The work contained within the anthology wanders as freely as the many lost and homesick souls that populate its poems.  There are meditations on being a stranger, poems of longing, and songs of celebration taking great joy in the solace of home.

Anja Konig’s ‘Light on the Galactic Tide’ opens the collection with a musical and meticulously formed manifesto of sorts, throwing open the boundaries of the book to include the breadth of the cosmos.  ‘Foreigner is the fate that fits’, she states with a quiet authority before urging us knowingly into the book by telling us, ‘You know you can never go home.’  James Coghill shares this sense of displacement in a poem exploring at once the power and impotence one can experience in the face of language.  He concludes with a stanza evocative of Whitman’s ‘To You’, as he describes that in his possession he still has ‘…a dog-eared phrasebook I’ve learnt/ off by heart, just in case I meet someone/ who wants to talk.’

Elsewhere Carole Bromley gives us a beautifully measured elegy for a peripatetic soul with ‘Emigrant’.  Here, personal detail is woven through the poem to present a tale in absolute clarity to the reader:

The second time just for a year
and he’d be back before we knew it,
wrote long letters on airmail paper,
missed Alan Partridge, rugby league,
a pint of John Smith’s.

For every traveller missed though, there is an adventurer returning home. Selina Nwulu delights with her joyful imagery, detailing with great perspicuity the physical experience of returning: ‘The heat wraps its legs around me/ pees in the small of my back’, and Elizabeth Horne, in ‘Coming Down’, sings about ‘the pleasure of re-belonging’.

Alex Bell presents a marvellous jumping fizz of language that revels in its own music as it leaps across the white space, but its value rests in far more than its aesthetic, as Bell threads a contemplative tone through the pyrotechnics: ‘I walked/ I walked the road/ until it wasn’t road anymore’.

There is plenty of mythical allusion to be found here also, and Eve Lacey renders such themes with great fondness and wit in ‘Women of Corinth’:

I’m tapping these damn patent shoes till they wreak
red nomad havoc on that homewrecking lust
of my homemaker Jason, fleecing me
blind…

While most of the poems here are diminutive pieces, there are longer works, such as ‘Winged Carrots’ by Zeina Hashem Beck , and the mesmeric ‘Aunty’ by Rachel Long, in which her ‘…laugh echoes foreign against the lockers.’

The most challenging aspect of constructing a review for Homesickness and Exile is in the selection of which poems to single out and which to save for readers to discover on their own.  Suffice to say The Emma Press’ policy of publishing only what they feel truly passionate about is evident with each turn of the page.  There are remarkable works here from Ivy Alvarez, Charlotte Higgins, Mary Buchinger, John McCullough, Cheryl Moskowitz, Holly Hopkins, and more besides, but I will leave some uncharted territory for the next adventurer.

The book, as one has come to expect from The Emma Press, is a beautiful artefact.  The care and dedication spent in the editorial process, and in the crafting of the poems themselves, is reflected in the elegance of the physical tome and Emma Wright’s unique and enchanting illustrations.  As something of a stateless pirate, this collection reaches out with new connections upon each reading, and I’m increasingly feeling that home is having an Emma Press book in my hands.

- _Exercise goal_: List every poem from the collection that the review names by title, and give each one's poet.

- _Supplied material_:
formula  space group  system  theory  remark  result  expt.
tetragonal GdVO<sub>4</sub>  I4<sub>1</sub>/amd  Si<sub>V</sub> defect, 1 out of 6  r2SCAN  -  theoretical width of the largest electronic gap close to E<sub>F</sub> 2.991 eV; theoretical energy gap between occupied and unoccupied states 0.231 eV  -
monoclinic Ti<sub>2</sub>Nb<sub>2</sub>C<sub>3</sub> (001) surface  C2/m  slab thickness = 5.3 Å  PBEsol  -  electron work function 3.57 eV  -
hexagonal Be<sub>2</sub>Hf  P6/mmm  -  r2SCAN  -  lattice parameter a 3.778 angstrom; lattice constant c 3.169 angstrom; crystallographic density D<sub>x</sub> 8.330 g/cm^3; average nearest-neighbour interatomic distance 2.353 angstrom; shortest interatomic distance 2.181 angstrom  a = 3.787, c = 3.159 Å (AlB2 type), density = 8.322 g/cm³ (X-ray density)
HfSnPt2Se8  P-1  Sb substituting for Sn, 1 in 4  HISS  -  N(E) within ~0.4 eV of E<sub>F</sub> 0.131 states/eV per atom  -
trigonal AuCu<sub>2</sub>Sn<sub>3</sub>  P-3m1  -  PBEsol  -  N(E) within ~0.4 eV of E<sub>F</sub> 0.322 states/eV per atom  -
tetragonal Cu<sub>3</sub>AsS<sub>4</sub>  I-42m  In<sub>Cu</sub> defect (site 1 of 2), 1 out of 12  TM  doubtful: it includes the strain energy of another functional's geometry  substitution energy E<sub>sub</sub> 0.24 eV  -
tetragonal YbGa<sub>2</sub>Al<sub>2</sub>  I4/mmm  -  PBEsol  -  N(E) within ~0.4 eV of E<sub>F</sub> 1.165 states/eV per atom  -
rhombohedral SnSe<sub>2</sub>  R-3m  two-dimensional (2D) nanosheet, N = 3 layers  HSE06+D3  -  average nearest-neighbour interatomic distance 2.699 angstrom; distance between the outermost atomic planes 16.11 angstrom; mean layer spacing 6.495 angstrom  -
CdZrF6  Fm-3m  (001) surface, 16.9 Å film  r2SCAN+rVV10  -  conduction band minimum below the vacuum level 3.78 eV  -
monoclinic Hf<sub>3</sub>SnSe<sub>6</sub>Te<sub>2</sub>  Cm  two-dimensional (2D) nanosheet, N = 2 layers  r2SCAN+D3(BJ)  doubtful  electron work function 5.56 eV  -
rhombohedral Sn<sub>2</sub>HfSiO<sub>6</sub>  R3  Sn<sub>i</sub><sup>0</sup> defect, supercell size: 40 atoms  HSE06  -  theoretical width of the largest electronic gap close to E<sub>F</sub> 1.298 eV; theoretical energy gap between occupied and unoccupied states 0.513 eV; largest local spin magnetic moment μ<sub>spin</sub> 0.222 μB  -
tetragonal MgZr<sub>2</sub>Mo  P4/mmm  H<sub>i</sub><sup>0</sup> defect, 32-atom simulation cell, with respect to the elemental phases  r2SCAN  -  formation enthalpy -0.53 eV  -
orthorhombic CrAs<sub>2</sub>  Pnn2  Ge<sub>As</sub> defect, 1 out of 24  HSE06  -  theoretical energy gap between occupied and unoccupied states 0.000 eV; total spin magnetic moment of the cell 0.999 μB; largest local spin magnetic moment μ<sub>spin</sub> 3.357 μB  -
Fr2Pd3Te4  Fmmm  (110) surface, 6.0 Å film  HSE06  -  theoretical E<sub>g</sub> (direct) 0.467 eV  -
Mg2YAu2  I4/mmm  -  WC  -  N(E) within ~0.2 eV of E<sub>F</sub> 0.524 states/eV per atom  -
tetragonal ordered RuGe<sub>0.2</sub>Si<sub>0.8</sub> (110) surface  P4/mmm  slab thickness = 8.3 Å  r2SCAN  -  average nearest-neighbour interatomic distance 2.479 angstrom; film thickness (nucleus to nucleus) 6.860 angstrom; shortest interatomic distance 2.420 angstrom  -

1. bcc W(110) / one sheet of 2H-TaS2 / bcc W(110) junction, stacking order bottom→top, 11:8:11 surface-cell matching, strains up to 2%, each layer's close-packed direction rotated by 11°, then 11°, relative to the one beneath, sheet aligned by its zigzag rows: r²SCAN + Landauer transport (remark: this method missed its lab check on sharp joins of pure metals; an idealized interface) specific resistance 8.53 fΩ m², mean electron reflection probability 87.5 %, Landauer conductance per area 0.1027 ×10¹⁵ S/m²
2. Σ53 (6-41)[11-2] symmetric tilt grain boundary in CsCl-type IrAl: LAK + Landauer transport (remark: the same calculation in r2SCAN missed its lab check on pure metals' clean boundaries; may not be converged) specific resistance 9.92 fΩ m², mean electron reflection probability 73.7 %, Landauer conductance per area 0.07431 ×10¹⁵ S/m²
3. the asymmetric 27.8° grain boundary (2 -8 7)/(-10 4 1) (Σ13) in fcc Rh: r²SCAN + Landauer transport (remark: this method missed its lab check) specific resistance 0.373 fΩ m², mean electron reflection probability (incident from the (2 -8 7) grain) 45.8 %, mean electron reflection probability (incident from the (-10 4 1) grain) 47.1 %, Landauer conductance per area 1.246 ×10¹⁵ S/m²
4. N-terminated rock-salt TiN(111) / MnP-type NiSi(010) junction, stacking from bottom to top, 15:4 coincidence cell, strain ≤ 3%, close-packed rows rotated by 6° from one crystal to the next: PBEsol + Landauer transport (remark: the same calculation in r2SCAN missed its lab check on sharp joins of pure metals; an idealized interface) specific resistance 2.60 fΩ m², mean electron reflection probability (incident from the lower TiN) 80.1 %, mean electron reflection probability (incident from the upper NiSi) 55.6 %, Landauer conductance per area 0.2604 ×10¹⁵ S/m²
5. asymmetric 73° grain boundary (4 -1 -3)/(-2 1 15) in D023 Al3Zr: r²SCAN + Landauer transport (remark: this method missed its lab check on pure metals' clean boundaries) specific resistance 2.88 fΩ m², mean electron reflection probability (incident from the (4 -1 -3) grain) 57.9 %, mean electron reflection probability (incident from the (-2 1 15) grain) 46.7 %, Landauer conductance per area 0.1817 ×10¹⁵ S/m²
6. Σ21 (111) twist grain boundary in fcc Ir: PBEsol+SOC + Landauer transport (remark: the same calculation in r2SCAN missed its lab check; may not be converged) specific resistance 0.465 fΩ m², mean electron reflection probability 45.8 %, Landauer conductance per area 0.9840 ×10¹⁵ S/m²
7. the N-terminated rock-salt TaN(111) / CsCl-type NiAl(110) junction, listed from the bottom up, matched at 11:8 surface cells, strained by up to 1.8%, each crystal's close-packed rows turned from the last one's by 8°: LAK + Landauer transport (remark: the same calculation in r2SCAN missed its lab check on sharp joins of pure metals; an idealized interface) specific resistance 4.45 fΩ m², mean electron reflection probability (incident from the lower TaN) 88.5 %, mean electron reflection probability (incident from the upper NiAl) 81.4 %, Landauer conductance per area 0.1910 ×10¹⁵ S/m²
8. contact between (111)-oriented fcc Al and (110)-oriented CsCl-type NiAl, stacking from bottom to top, 10:6 coincidence cell, strain ≤ 0.7%, close-packed rows rotated by 19° from one crystal to the next: PBEsol + Landauer transport (remark: the same calculation in r2SCAN missed its lab check on sharp joins of pure metals; an idealized interface) specific resistance 0.546 fΩ m², mean electron reflection probability (incident from the lower Al) 50.1 %, mean electron reflection probability (incident from the upper NiAl) 29.9 %, Landauer conductance per area 0.7323 ×10¹⁵ S/m²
According to PET-OMat-S (machine-learned potential), the (010) surface of PtNiGe2 (space group P21/c) (11.9 Å film) has a γ_surf of 0.9 J m⁻².
According to r2SCAN+rVV10, the (100) surface of Pd2Au3Ag (space group C2/m) (11.6 Å film) (remark: doubtful: it includes the strain energy of another functional's geometry) has a γ_surf of 1.4 J m⁻².
At the GGA-PBEsol level, the (001) surface of Zr2TiC3 (space group Immm) (9.7 Å film) (remark: doubtful: it includes the strain energy of another functional's geometry) shows a γ_surf of 3.4 J m⁻².
At the PET-OMat-S (machine-learned potential) level, Pb2MgSeTe2 (110) (space group I4mm, tetragonal) (12.6 Å thick film) shows a γ_surf of 0.1 J m⁻².
At the MACE-MPA-0 (machine-learned potential) level, VNbO4 (100) (space group I-4m2, tetragonal) (3.9 Å thick film) shows a γ_surf of 0.6 J m⁻².
At the GGA-PBE level, BaTaS3 (10-10) (space group P6_3/mmc, hexagonal) (12.0 Å thick film) shows a γ_surf of 0.2 J m⁻².
According to WC, B1 CaS (001) (8.5 Å thick film) (remark: doubtful: it includes the strain energy of another functional's geometry) has a γ_surf of 0.5 J m⁻².
At the LDA level, rutile VO2 (001) (4.3 Å thick film) (remark: doubtful: it includes the strain energy of another functional's geometry) shows a γ_surf of 1.9 J m⁻².
At the rev-vdW-DF2 level, PTaC2 (11-20) (space group R3m, rhombohedral) (15.2 Å thick film) (remark: doubtful: it includes the strain energy of another functional's geometry) shows a γ_surf of 0.9 J m⁻².
According to r²SCAN, CaCl2 (110) (space group Fm-3m, cubic) (9.4 Å thick film) (remark: doubtful: it includes the strain energy of another functional's geometry) has a γ_surf of 0.3 J m⁻².
At the PET-OMat-S (machine-learned potential) level, the (010) surface of ScInS3 (space group Cm) (5.7 Å film) shows a γ_surf of 0.4 J m⁻².
According to MACE-MPA-0 (machine-learned potential), CuNi3Sn2 (001) (space group Immm, orthorhombic) (6.4 Å thick film) has a γ_surf of 0.8 J m⁻².
According to WC, CoCu (11-20) (space group P-6m2, hexagonal) (7.4 Å thick film) (remark: doubtful: it includes the strain energy of another functional's geometry) has a γ_surf of 2.6 J m⁻².
At the GGA-PBE level, Ta5VC6 (100) (space group C2/m, monoclinic) (13.2 Å thick film) (remark: doubtful: it includes the strain energy of another functional's geometry) shows a γ_surf of 1.3 J m⁻².
According to PET-OMat-S (machine-learned potential), the (010) surface of In3GaN4 (space group Cm) (8.7 Å film) has a γ_surf of 1.3 J m⁻².
At the r²SCAN level, Sc2O3 (0001) (space group P-3m1, trigonal) (5.6 Å thick film) shows a γ_surf of 0.6 J m⁻².
According to PET-OMAD-S (machine-learned potential), TaWMo (010) (space group Fmm2, orthorhombic) (6.8 Å thick film) has a γ_surf of 3.1 J m⁻².
According to MACE-MPA-0 (machine-learned potential), TiSnSe4 (110) (space group Imma, orthorhombic) (5.2 Å thick film) has a γ_surf of 0.2 J m⁻².
According to EAM (force field), the (110) surface of WMo6 (space group C2/m) (12.9 Å film) has a γ_surf of 2.4 J m⁻².
According to GGA-PBE, Zn3SeTe2 (11-20) (space group P3m1, trigonal) (6.4 Å thick film) has a γ_surf of 0.3 J m⁻².
At the GGA-PBE level, the (100) surface of In3P2As (space group I-4m2) (4.3 Å film) shows a γ_surf of 0.4 J m⁻².
According to GGA-PBEsol, BeGeAs2 (11-20) (space group R3m, rhombohedral) (5.7 Å thick film) has a γ_surf of 0.9 J m⁻².
According to MACE-MPA-0 (machine-learned potential), MoN (10-10) (space group P6_3/mmc, hexagonal) (7.4 Å thick film) has a γ_surf of 1.7 J m⁻².
According to GGA-PBEsol, RuCoAl2 (110) (space group Fm-3m, cubic) (4.1 Å thick film) has a γ_surf of 2.6 J m⁻².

- _Result_:
'Light on the Galactic Tide' by Anja Konig
'Emigrant' by Carole Bromley
'Coming Down' by Elizabeth Horne
'Women of Corinth' by Eve Lacey
'Winged Carrots' by Zeina Hashem Beck
'Aunty' by Rachel Long